Tasks:
A) In the passage "Too Soon They Grow Up", what year did Danny join the Navy?
B) Explain, using the passage "Too Soon They Grow Up", why the narrator could hardly stand it when the family left.

Supplied passage:
Too Soon They Grow Up



When Danny was in the ninth grade, the Love bug bit.  She is in the seventh grade and I remember him saying, “Momma, she is so sweet.”  She is now our Daughter-in-law and he was right, she is so sweet.  Danny graduated in 1973 and joined the Navy in 1975.  That was one of the hardest thins I ever remembering doing.  That morning, we got up and fixed breakfast, and ate without one word being said.  As he sat on the footstool in front of the stove, tying his shoes, his eyes were looking at each little thing in the room.  He then gets up and goes into the kitchen where he took a long look out the kitchen window and then again he looks at each little thing in the kitchen.  We are now ready to go.

His Daddy says, “Son, are you ready?” and he nods yes and outside we go.  Here again, his eyes take in each thing, the porch swing, the flowers and each tree.  Then Harry, his dog, runs up and I see a tear in his eye.  I silently pray, “Please, Lord, don’t let him see me cry” and I swallow very hard.  When we leave, I can hardly stand it because Harry runs along beside us down the hill.  Danny turns his head so that I can’t see the tears, but we are all teary-eyed for a few long minutes.

Information provided:
Simulation summary

crystal  case  theory  remark  result
low-density a-InGaZnO4 model with ρ = 5.53 g·cm⁻³  O atom (bonded to 1 In, 2 Ga and 1 Zn; 2.62 Å from the defect) at interstitial H (charge -1; as H on metal; nearest metals Zn at 1.8 Å, In at 1.9 Å, Ga at 2.6 Å, Zn at 2.7 Å and Ga at 3.4 Å)  r²SCAN  such values missed their lab check; a learned potential made the glass; usually not the lowest form at this charge; the sign means little, as η is near 1  oxygen-17 quadrupolar coupling C_Q -2.72 MHz; η (EFG) 0.98
CoSi(100) slab with one H atom substituted at the Si site 0.6 Å below its Co/Si-terminated surface  H sits at the side of the vacancy, whose formation is included  RPBE on rescaled rev-vdW-DF2 geometries  the same calculation in rev-vdW-DF2 missed its lab check on pure metals; the clean slab may be magnetic  substitution energy (H taken from gaseous ½ H2, Si returned to solid Si) 1.94 eV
First-principles data

When RbCl (Fm-3m) is measured, the volume is 35.60 Å³/atom (diffraction). Calculations on rock-salt RbCl [Fm-3m] with B3LYP yield an average volume per atom of 38 A^3/atom.
Experimentally, Co2TiAl (Fm-3m) has an ordered moment of 0.35 μB (for Co). With rVV10, we obtain for Heusler Co2TiAl [Fm-3m] a m_spin(Co) of 0.62 Bohr magnetons.
Calculations on BiPS4 [Ibca] (on the r2SCAN+rVV10 structure) with G0W0@PBE yield a theoretical electronic band gap of 2.3 eV.
Calculations on VAu2 [Cmcm] with HSE06, corrected for spin-orbit coupling yield a formation energy of -0.3 eV per atom.
Experiment gives Cu2ZnSiS4 (Pmn21) a = 7.437, b = 6.4, c = 6.139 Å (single crystal, 296 K, single-crystal X-ray diffraction, on the paper's own axes). Calculations on wurtz-stannite copper zinc silicon sulfide with LAK yield a lattice parameter along the a axis of 7.407 Å, a lattice parameter b of 6.530 Å and a c-axis length of 6.199 Å.
As measured, ThO2 (Fm-3m) has a volume of 14.57 Å³/atom (diffraction). Calculations on thorianite (thoria) with PBE yield an average volume per atom of 15 A^3/atom.
Experiment gives CdCr2Se4 (Fd-3m) an optical gap of 1.3 eV (spinel, 298 K). With PBEsol, we obtain for cadmium chromium selenide spinel a theoretical minimum direct band gap of 0.26 eV.
Experiment gives CsGdZnTe3 (Cmcm) a volume of 35.98 Å³/atom (153 K, diffraction). With LAK, we obtain for CsGdZnTe3 [Cmcm] an average volume per atom of 39 A^3/atom.
With G0W0@HSE06 with spin-orbit coupling, we obtain for lacunar spinel GaMo4S8 [F-43m] (on the r2SCAN structure) a theoretical electronic band gap of 0.9 eV.
Calculations on A15 Ti3Au with r²SCAN-L yield a magnetic moment of 0.0 μB/atom.
With PBE0, we obtain for calcium metagermanate perovskite [Pnma] a theoretical minimum direct band gap of 4.71 eV.
Calculations on inverse spinel magnesium indium sulfide [Imma] with MS2 yield an orientation-averaged shear modulus G of 28.1 GPa, an E_iso of 74.9 GPa and a ν_iso of 0.332.
Calculations on BaGa2Si2O8 [C2/c] with r2SCAN (remark: of the electrons alone, at long wavelengths) yield a refractive index n of 1.64 and a birefringence of 0.0157.
As measured, Ba5Nb4O15 (P-3m1) has a band gap of 3.8 eV. With revPBE+D3, we obtain for hexagonal perovskite Ba5Nb4O15 a theoretical electronic band gap of 2.8 eV.
With BLYP, we obtain for K2NiF4-type Ba2ZrS4 a formation energy of -2.0 eV per atom.
Calculations on CuMnO2 [C2/m] with rVV10 yield an orientation-averaged shear modulus G of 40.2 GPa, an E_iso of 108 GPa, a ν_iso of 0.342, an elastic stiffness constant C11 of 108 GPa, an elastic stiffness constant C12 of 56.0 GPa and an elastic stiffness constant C13 of 79.3 GPa.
delafossite CuGaO2 in R-3m, temperature: 300, grain: 20, mass of: Ga, mass: 52.0 by Boltzmann equation in r2SCAN+U, with Ga's mass set to 52 -> average lattice thermal conductivity for a grain size of 20 nm at 300 K (BTE, r2SCAN+U, atomic mass of one element changed) 9.35 W/m-K
gallium antimonate in Cmmm, temperature: 300, grain: 20, mass of: Ga, mass: 52.0 by Boltzmann equation in r2SCAN+U, with Ga's mass set to 52 -> average lattice thermal conductivity for a grain size of 20 nm at 300 K (BTE, r2SCAN+U, atomic mass of one element changed) 10.62 W/m-K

Simulation summary

Within PBEsol+D3(BJ), tetragonal Na₂InAlSe₄ in I4̄ (remark: doubtful: it relaxed to a cell whose proportions differ from the given one's by over 8%) is found to have a mean atomic volume of 26 Å³/atom.
Within DD-RSH-CAM, tetragonal Na₂CuPS₄ in I4̄ (in the Ag₂CuPS₄ lattice) is found to have a calculated band gap of 4.5 eV.
monoclinic Cu₂Al₂SeS₃ in C2 was studied in PBEsol, where its polycrystalline shear wave velocity equals 2.957 km/s and its θ_D from elastic constants equals 371.0 K.
Within PBEsol, triclinic LaTeO₃F in P1̄ (+0.5% [100] uniaxial strain) (remark: without LO-TO splitting) is found to have a top zone-centre optical mode of 760 1/cm.
Li3PSe4 in Pmn21 (at 1.5 GPa) was studied in PBEsol, where its wavenumber of the lowest-lying optical phonon at the Brillouin zone centre (negative if imaginary) equals 28.13 1/cm, its mean electronic dielectric constant ε_∞ equals 5.451 and its directionally averaged long-wavelength refractive index equals 2.335.
orthorhombic NbZr₂C in Cmcm ((010) biaxial strain, ε = +3%) was studied in HSEsol, where its average DOS within approximately ±0.2 eV of the Fermi level equals 0.714 states/eV per atom, its total energy per atom referenced to zero strain equals 26.11 meV atom⁻¹ and its mean in-plane stress σ_∥ (positive = tensile) equals 7.965 GPa.
NiSn in P63/mmc (+1.5% uniaxial strain along [0001]) was studied in r²SCAN, where its wavenumber of the lowest-lying optical phonon at the Brillouin zone centre (negative if imaginary) equals 134.3 1/cm.
Within HSE06, cubic titanium phosphide in Fm3̄m is found to have a mean atomic volume of 15 Å³/atom.
InPbCrF6 in P3 was studied in rVV10, where its mean atomic volume equals 15 Å³/atom.
rhombohedral MgZn₆Se₆Te in R3m was studied in PBEsol (remark: doubtful: the gap is so narrow that the bands may be inverted), where its hole effective mass m_h* harmonically averaged over directions equals 0.364 m_0.
monoclinic Zr₅W in C2/m (in the Ta₅W lattice) was studied in r²SCAN, where its mean distance to the closest neighbouring atom equals 2.759 Å and its first-shell ⟨d⟩ at the Zr site equals 3.016 Å.
monoclinic Li₂LaLuTe₄ in P2/m was studied in LDA (remark: doubtful), where its average electron effective mass equals 0.42 m_0.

Simulation summary

compound; space group; theory; remark; E_mix (ref. Cd3S2Te and Cd3S2Se, both C2/m) [meV/atom]
Cd6S4TeSe; Cm; LAK; doubtful: it includes the strain energy of another functional's geometry; 6.492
First-principles data

Compound & Symmetry & Theory & Remark & Result \\
\hline
tetragonal SrRuRhAs2 & I-4m2 & optB88-vdW & - & elastic modulus C33 93.22 GPa; elastic modulus C44 18.78 GPa; Poisson's ratio νH in the Hill approximation 0.320; longitudinal acoustic velocity (polycrystalline average) 4.268 km s⁻¹; transverse elastic wave velocity in the polycrystal 2.197 km s⁻¹; θD from elastic constants 268.9 K \\
GaAl3N3As & Pm & DFT-r2SCAN & - & ΔEf -0.82 eV per atom \\
orthorhombic HfMoSi4C6 & Pmm2 & DFT-r2SCAN & - & volume per atom 11.6 Å³ per atom \\
tetragonal Fe3Cu4Ga & P4/mmm & SevenNet-0 (machine-learned potential) & - & bulk modulus B 154 GPa \\
hexagonal magnesium boron nitride & P63/m & WC & - & electron effective mass 0.32 m_e \\
rhombohedral In2Al5P3As4 & R3m & DFT-PBEsol & without LO-TO splitting & top zone-centre optical mode 446 cm-1 \\
triclinic Zn4SeS3Cl4 & P1 & DFT-PBEsol & - & lowest zone-centre optic mode frequency (negative when imaginary) 43.31 cm-1; mean clamped-ion dielectric constant 4.705; isotropically averaged refractive index n(λ → ∞) 2.169 \\
LaCoPt2Al2 & Cccm & DFT-r2SCAN & - & bulk modulus B 149 GPa \\
monoclinic CsRb2InBr3Cl & Pm & PET-OMat-S (machine-learned potential) & - & ΔEf -1.65 eV per atom \\
trigonal Mg2Hg4Se5Te & P3m1 & DFT (LDA) & doubtful: it includes the strain energy of another functional's geometry & ΔEf -0.49 eV per atom \\
monoclinic CdHgZnS3 & Cm & DD-r2SCANH & - & computed bandgap energy 2.00 eV \\
Ti2As2TeSe & Imm2 & BEEF-vdW & - & computed bandgap energy 0.00 eV \\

* Al4Cr2Zr (I4/mmm), (1 0 1) surface plane, 3.9 Å slab: LDA calculated band gap 0.0 eV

According to r2SCAN+U, Mg3Cr2Si3O12 garnet has an E_above_hull of 49 meV per atom and a density of 3.85 g cm⁻³. In the lab, it shows a density of 3.852 g/cm³ (knorringite, 298 K).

Answers to the problems:
A) 1975

B) The narrator could hardly stand it because Harry, Danny's dog, ran along beside them down the hill as they left.